Alistair Popple <apopple@xxxxxxxxxx> · Tue, 28 Jan 2025 11:09:24 +1100

On Fri, Jan 24, 2025 at 06:54:02PM +0100, David Hildenbrand wrote:
> > > > On integrated the gpu is tied into the coherency
> > > > fabric, so there it's not needed.
> > > > 
> > > > I think the more fundamental question with both this function here and
> > > > with forced migration to device memory is that there's no guarantee it
> > > > will work out.
> > > 
> > > Yes, in particular with device-exclusive, it doesn't really work with THP
> > > and is only limited to anonymous memory. I have patches to at least make it
> > > work reliably with THP.
> > 
> > I should have crawled through the implementation first before replying.
> > Since it only looks at folio_mapcount() make_device_exclusive() should at
> > least in theory work reliably on anon memory, and not be impacted by
> > elevated refcounts due to migration/ksm/thp/whatever.
> 
> Yes, there is -- in theory -- nothing blocking the conversion except the
> folio lock. That's different than page migration.
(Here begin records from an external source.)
Ga$_2$O$_3$ in the amorphous state, O atom (bonded to 3 Ga; 3.18 Å from the defect) at an O vacancy (charge 0; the missing O was bonded to 3 Ga; nearest metals Ga at 1.5 Å, Ga at 1.7 Å, Ga at 2.0 Å, Ga at 2.8 Å and Ga at 3.1 Å) / DFT (r2SCAN) (remark: such values missed their lab check; a learned potential made the glass) / ¹⁷O quadrupole coupling constant (C_Q) 4.83 MHz / η$_Q$ 0.37
O-precovered Ru(0001) (0.25 ML, hcp sites, 2×2), C atom (bonded to 3 H and C) of intact adsorbed acetic acid, at a coverage of 0.99/nm² / r2SCAN ΔSCF on r2SCAN+rVV10 geometries (remark: the hole is probably overscreened in this small cell) / C 1s BE (vs. E$_F$, one-point calibration to experiment) 285.69 eV
amorphous In-Ga mixed oxide with a molar In-to-Ga ratio of 1:1, In atom (bonded to 5 O; 2.50 Å from the defect) at an O vacancy (charge +2; the missing O was bonded to 4 In; nearest metals In at 2.1 Å, In at 2.2 Å, In at 2.5 Å, In at 2.7 Å and Ga at 3.7 Å) / LAK on r2SCAN geometries (remark: such values missed their lab check, which had only other elements; a learned potential made the glass; the sign means little, as η is near 1) / ¹¹⁵In C_Q 211 MHz
HF-induced splitting of GeH$_2$(SiH$_3$)-OH (SiGe model cluster) at its Ge–O bond with H$_3$O⁺ as co-reactant under aqueous conditions, extra explicit H2O: 3, etchant: 1 mol/L, preassociated, mechanism: associative / r2SCAN-D4/SMD//B3LYP-D4 (remark: this method missed its lab check; rough, as its top isn't a saddle) / Gibbs free energy of activation ΔG‡ at 25 °C for the greatest climb from the reactants or any previously reached minimum 34.9 kJ mol⁻¹ / decadic logarithm of the Eyring–Polanyi rate per bond in s⁻¹ at 25 °C with the pre-formed etchant complex at 1 mol dm⁻³ 6.7
Ni$_3$Ga in Pm$\bar{3}$m, slip by 1/6[11-2] on (111), glide plane in the 2.04 Å interlayer gap / DFT (r2SCAN) (remark: not checked against measurements) / unstable stacking energy, atoms relaxed only perpendicular to the fault plane 247 mJ/m² / fraction of the full slip at which the generalized stacking fault energy peaks, relaxed only along the normal 0.55 / ideal shear strength (atoms relaxed only normal to the slip plane) 4.85 GPa / generalised stacking fault energy at complete slip, with relaxation restricted to the normal direction 217 mJ/m²
germanium (100) surface in the 2×1 reconstruction with one hydrogen atom at each end of every dimer, etch step (*Ge)GeF3 + HF(g) + H2O(g) → *GeH + GeF4(g) + H2O(g) (HF breaking the last Ge-Ge back bond, with H2O as the proton's relay; once the site has reacted with 2 HF), 1.28 nm² surface cell / transition-state theory on r2SCAN+rVV10 (remark: this method missed its lab check on barriers) / log10 of the forward rate constant (s⁻¹) at 25 °C, starting from the adsorbed reactant -22.7 / log10 of the forward rate constant (s⁻¹) at 250 °C, starting from the adsorbed reactant -8.4 / log10 of the forward rate constant (s⁻¹) at 600 °C, starting from the adsorbed reactant -0.8
gas-phase dissociation MoO(NMe2) → MoO + NMe2 / ωB97M-V//ωB97X-D3(BJ) (remark: not checked against measurements) / BDE at 0 K 3.56 eV
amorphous In-Zn oxide (In:Zn = 1:5), Zn atom (bonded to 4 O; to 5 O without the defect; 3.94 Å from the defect) at an O vacancy (charge 0; the missing O was bonded to 1 In and 4 Zn; nearest metals Zn at 1.7 Å, Zn at 1.7 Å, In at 2.3 Å, Zn at 2.3 Å and Zn at 2.4 Å) / DFT (r2SCAN) (remark: not checked against measurements; a learned potential made the glass; it may ionize in a larger cell; with the core hole its sign may differ) / initial-state chemical shift of the Zn 1s binding energy from its mean in the defect-free film 0.24 eV / Zn 1s binding energy shift in the initial-state approximation, relative to the same atom without the defect 0.16 eV
N,N'-diisopropylformamidine adsorbed on α-cristobalite SiO2(101) with 4.9 single silanols per nm², not dissociated, surface concentration 0.61E14 cm-2 / r2SCAN+rVV10 / deformation energy of the surface 0.46 eV / deformation energy of the adsorbate 0.20 eV / adsorbate-surface interaction energy E$_{int}$ at the adsorbed geometry -1.88 eV / nonlocal dispersion component of E$_{ads}$ -0.48 eV
(111)-oriented CoSi$_2$ with a bare surface ending in the atomic planes Si, Co, Si, surface Co atom (bonded to H and 7 Si; 0.6 Å below the adsorbate-free surface's top heavy atom) beside reacted SiH2(NHtBu)2 (split into C8H21N2Si (on Co and Si) and H (on Co and Si)), at a coverage of 0.91/nm² / PBEsol ΔSCF on r2SCAN+rVV10 geometries (remark: its lab check passed, but had no case like this; its calibration, in a metal, may not carry over; other products may be lower) / Co 2p3/2 BE (vs. E$_F$, one-point calibration to experiment) 778.54 eV
gas-phase dissociation Si(OMe)3(O2CH)⁻ → Si(OMe)3⁻ + O2CH / ωB97M-V//ωB97X-D3(BJ) (remark: not checked against measurements; the ion is at best metastable) / D(0 K) 3.71 eV
shorted parallel-plate capacitor made of (0001)-oriented WZ Al$_{0.67}$Sc$_{0.33}$N and (111)-oriented, titanium-terminated TiN electrodes, 8 cation planes thick, ordered alloy with zigzag chains of the rarer cation, rock-salt TiN strained to fit the film, abrupt single-domain model, with 1/3 N removed for each outermost cation at its top interface, polarized away from the top interface / RPBE on r2SCAN+rVV10 geometries (remark: not checked against measurements; the electrode is strained by up to 5.6%) / out-of-plane electric field in the film (negative when opposite to the polarization) 7.4 MV/cm
amorphous InGaZnO$_4$ with a low mass density of 5.24 g cm⁻³, Ga atom (neighbours O at 1.84, 1.85, 1.86 and 1.86 Å; nearest metal In at 3.04 Å; 1.95 Å from the defect) at an O vacancy (charge +2; the missing O was bonded to 2 In, 1 Ga and 1 Zn; nearest metals Zn at 1.9 Å, Ga at 2.0 Å, In at 2.3 Å, In at 3.1 Å and In at 3.6 Å) / DFT (r2SCAN) (remark: such values missed their lab check; a learned potential made the glass; includes a lasting rearrangement of the glass) / nuclear quadrupole coupling constant C_Q of ⁷¹Ga 6.5 MHz / η$_Q$ 0.85
the aqueous cleavage of the Si-O bond of Si(OH)-O at a corner of the cage Si4O6, whose other corners bear H (a cluster model of SiO2) by water, 3 further explicit waters, in pure water, associative path / ωB97M-V/SMD//B3LYP-D4 (remark: this method missed its lab check) / ΔE$_{elec}$ of the product complex vs. separated reactants -100.1 kJ mol⁻¹
pristine p(2×2)-reconstructed Si(100) with buckled dimers, surface Si atom (bonded to 3 Si, and to C of the adsorbate; 0.3 Å below the adsorbate-free surface's top heavy atom; one of 4 alike) beside intact adsorbed benzene, at a coverage of 0.85/nm² / HSE06 ΔSCF on r2SCAN+rVV10 geometries / Si 2p3/2 XPS binding energy referred to the vacuum level of the surface before adsorption and calibrated to a single measured peak 104.30 eV / Si 2p3/2 core-level shift with respect to the substrate line 0.00 eV
H interstitial in an amorphous In-Zn mixed oxide (In:Zn = 1:2 by moles of metal), -1 charge state, H–Zn and H–In bond lengths 1.65 and 1.95 Å, shortest H···O distance 2.64 Å / DFT (r2SCAN) (remark: a learned potential made the glass; this method's wavenumbers just missed their lab check) / highest harmonic vibrational frequency of H 1578 cm-1 / net Bader charge of H -0.45 e
oxygen vacancy in amorphous In–Ga–O (In:Ga = 1:2), site-averaged value / HSE06 (relaxed in HSE06) (remark: a learned potential made the glass; not checked against measurements; only 15 of 32 sites gave a value; in r2SCAN it would probably ionise first at most sites; a larger cell would probably lower r2SCAN's barrier at most sites) / lowest single-hop barrier, charge 0, vacancy moving 1.63 eV
[Au(C$_3$H$_4$N$_2$)(H$_2$O)]⁺ dissolved in water, linear, singlet, ligand bound by 1 ring N, protonated at ring N; ligand, in any protonation state: imidazole / B3LYP-D4/C-PCM with no outer waters / length of the bond between Au and the ring N of the ligand 2.007 Å / gold–water bond length 2.089 Å
In$_2$O$_3$ (cubic, Ia-3) with a substitutional Ga content of 9.5×10²⁰/cm³ (3.12% of In lattice sites), periodic array of neutral dopants, site beside 6 O, at the undoped r2SCAN lattice, a competing form, moved to the site beside 6 O, site symmetry 2 / DFT (r2SCAN) (remark: not checked against measurements) / energy relative to the preferred form with site symmetry -3 0.11 eV / mean nearest-neighbour distance of gallium 2.069 Å / min. NN distance of Ga 2.002 Å / longest Ga nearest-neighbor bond length 2.126 Å / magnitude of the Ga off-centring from the lattice site 0.00 Å
dissociation of adsorbed Al(C$_2$H$_5$)$_2$Cl into adsorbed Al(C$_2$H$_5$)$_2$ and Cl on the Al/Sc-terminated Al$_3$Sc(111) surface / harmonic transition-state theory on r2SCAN+rVV10//rev-vdW-DF2 (remark: the same calculation in rev-vdW-DF2 missed its lab check on barriers; no saddle was found on the path) / log₁₀ of the forward rate constant k$_f$ (s⁻¹) at 200 °C 12.0 / log₁₀ of the forward rate constant k$_f$ (s⁻¹) at 300 °C 12.2 / log₁₀ of the forward rate constant k$_f$ (s⁻¹) at 400 °C 12.4 / 300 °C reverse rate constant per site at unit coverages, log10(k/s⁻¹) 11.3 / common logarithm of the reaction probability per molecule striking the surface from the gas at 300 °C 0.0
the aqueous cleavage of the Si-Si bond of SiF-Si at a corner of a ten-atom cage cut from silicon and capped with H, as on a (111) face (a cluster model of silicon) by HF, 3 further explicit waters, etchant at 1 mol/L, associative path / r2SCAN-D4/SMD//B3LYP-D4 (remark: this method missed its lab check; a lower path may exist) / Gibbs free energy of activation ΔG‡ at 25 °C for the greatest climb from the reactants or any previously reached minimum 103.9 kJ mol⁻¹ / base-10 logarithm of the per-bond Eyring rate in s⁻¹ at 25 °C and an etchant concentration of 1 mol L⁻¹ -5.4
amorphous TiO$_2$ surface with an OH density of 4.1 nm⁻², reaction [C2H3O2]* + Hf(NMe2)4 → NMe2* + [C2H3O2]Hf(NMe2)3* (Hf(NMe2)4 = tetrakis(dimethylamido)hafnium) at a full inhibitor layer of acetic acid (bound by AcOH + OH* → C2H3O2* + H2O; 4.1 per nm²), less one molecule per cell,, 1.46 nm² supercell, gas pressure 10 Pa / transition-state theory on optB88-vdW//r2SCAN+rVV10 (remark: not checked against measurements; one patch of a glass that a learned potential made; other bonds change too; the product can fall back, so it assumes a further step that takes 1 s; with estimated vibrations) / log₁₀ of the net reaction rate per surface site (s⁻¹) at 150 °C, side reactions ignored -1.7 / log₁₀ of the net reaction rate per surface site (s⁻¹) at 250 °C, side reactions ignored -5.0 / log₁₀ of the net reaction rate per surface site (s⁻¹) at 350 °C, side reactions ignored -7.3
Ba-doped monoclinic HfO$_2$ (P21/c) with Ba on 3.12% of cation sites and charge-compensating vacancies on 1.56% of O sites, ε$_{xx}$ = ε$_{yy}$ = -2% referred to the polar phase's (111) plane, this phase's own lowest-energy orientation, one SQS realization, Hf$_{31}$BaO$_{63}$ / r2SCAN+rVV10 (remark: the monoclinic phase is strongly distorted) / crystallographic density 10.071 g cm⁻³ / effective polar phonon frequency ω$_{eff}$ 279 cm-1
Mo(110) slab with a p(2×1) array of O adatoms in threefold-coordinated hollows (½ monolayer), C atom (bonded to H and 2 N; C-N 1.34 Å) of intact adsorbed 1,2,4-triazole, at a coverage of 0.89/nm² / PBEsol ΔSCF on r2SCAN+rVV10 geometries (remark: not checked against measurements) / core-level C 1s binding-energy shift (relative to C bonded to H and 2 N in gaseous triazole, 1.32 and 1.36 Å from its heavy neighbours, after adding the adsorbate-free surface's work function) -1.24 eV
freestanding Hf$_{0.5}$Zr$_{0.5}$O$_2$ membrane with (011) faces and 8 cation layers, derived from the polar oIII polymorph (Pca2_1), polar axis c, Hf and Zr in alternate planes, at -1.5% biaxial strain, with 1 × (OH⁻ added on the positive face and H⁺ added on the negative face) per 36 Å² cell / r2SCAN on r2SCAN+rVV10 geometries (remark: not checked against measurements; sensitive to the arrangement of H) / vacuum level difference between the polar faces (positive minus negative) 0.93 eV
gas-phase reaction Ti(CH3)2Cp2 → Ti(CH3)2Cp + Cp / PBE0-D3(BJ) (remark: not checked against measurements) / reaction enthalpy at 298 K 310.1 kJ mol⁻¹ / Δ$_r$S(298 K, 1 bar) 259 J/(mol K)
Sc-substituted polar orthorhombic Hf$_{0.5}$Zr$_{0.5}$O$_2$ with Sc on 6.25% of cation sites, having compensating vacancies on 1.56% and uncompensated vacancies on 1.56% of its O sites, fully relaxed, one Hf$_{15}$Zr$_{15}$Sc$_2$O$_{62}$ SQS, uniform shift-across (SA) switching path through Pbcm, O passing through the cation planes / DFT (r2SCAN) (remark: not checked against measurements) / ferroelectric switching barrier 163.2 meV per formula unit / energy offset of the reversed-polarization state from the starting state, without dopant migration 8.4 meV per formula unit / switched charge density along c divided by two (P$_s$) 67.8 μC/cm2
bare W(110), reaction SiMe3(OMe) → SiMe3* + OMe* (SiMe3(OMe) = methoxytrimethylsilane), 1.13 nm² cell / rev-vdW-DF2//r2SCAN+rVV10 (remark: not checked against measurements) / E(adsorbed products) − E(separated reactants), with the surface annealed -1.83 eV
zircon (ZrSiO$_4$), potassium interstitial / DD-RSH-CAM (remark: a lower state may be missing; the carriers may be the host's own; this method missed its lab check) / E(1+/0) - E$_{VBM}$ 6.31 eV / E$_{CBM}$ - E(1+/0) 1.67 eV
TaC in Fm$\bar{3}$m, copper hopping between interstitial positions / RPBE on r2SCAN geometries (remark: not checked against measurements) / barrier to long-range 3D migration 2.28 eV / solution energy at the highest saddle point, relative to bulk Cu 8.70 eV
Y substituting for Zr at the 180° domain wall on (010) in ferroelectric orthorhombic (Pca2_1) ZrO$_2$, locally Pbca boundary, tetragonal motif reversed, polar layers not offset, defect with charge -1 at (0, 0, 0) in the paraelectric parent cell, 54 Å² of boundary per defect, boundary motion via O ions crossing the metal-atom plane / r2SCAN on r2SCAN+rVV10 geometries (remark: not checked against measurements; uncorrected for its images' field, which can attract the wall) / domain-wall step barrier through the defect, easier direction 0.773 eV / E$_a$ for the wall step through the defect, harder direction 0.797 eV / maximum cumulative energy rise as the domain wall passes the defect, easier direction 0.773 eV / overall energy barrier for the domain wall to pass the defect, harder direction 0.797 eV
gas-phase dissociation AlMe2(NSi2H6) → AlMe2 + NSi2H6 / ωB97M-V//ωB97X-D3(BJ) (remark: not checked against measurements) / BDE at 0 K 5.04 eV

Indeed - this was the entire motivation for make_device_exclusive() - that we
needed a way to reliably exclude CPU access that couldn't be blocked in the same
way page migration can (otherwise we could have just migrated to a device page,
even if that may have added unwanted overhead).
> [...]
> 
> > 
> > > Then, we seem to give up too easily if we cannot lock the folio when wanting
> > > to convert to device-exclusive, which also looks rather odd. But well, maybe
> > > it just works good enough in the common case, or there is some other retry
> > > logic that makes it fly.
> > 
> > I've crawled through the path to migrate pages from device memory back to
> > system memory a few months ago, and found some livelock issues in there.
> > Wouldn't be surprised if m_d_e has some of the same, but I didn't dig
> > through it (least because intel can't use it because not-so-great hw
> > design).
> 
> Yes, that might be possible. Maybe something keeps spinning while the folio
> is locked instead of properly waiting for the lock.
> 
> ... or someone is trying to convert a tail page of a THP, in which case we
> will also keep failing the conversion right now.
>
> > > There are other concerns I have (what if the page is pinned and access
> > > outside of the user space page tables?). Maybe there was not need to handle
> > > these cases so far.
> > 
> > I think that's also ok, but might be good to document this clearly that
> > concurrent direct i/o or rdma registered buffer or whatever will mess with
> > this. The promise is only between the gpu and the cpu, not anything else,
> > in current apis. At least to my knowledge.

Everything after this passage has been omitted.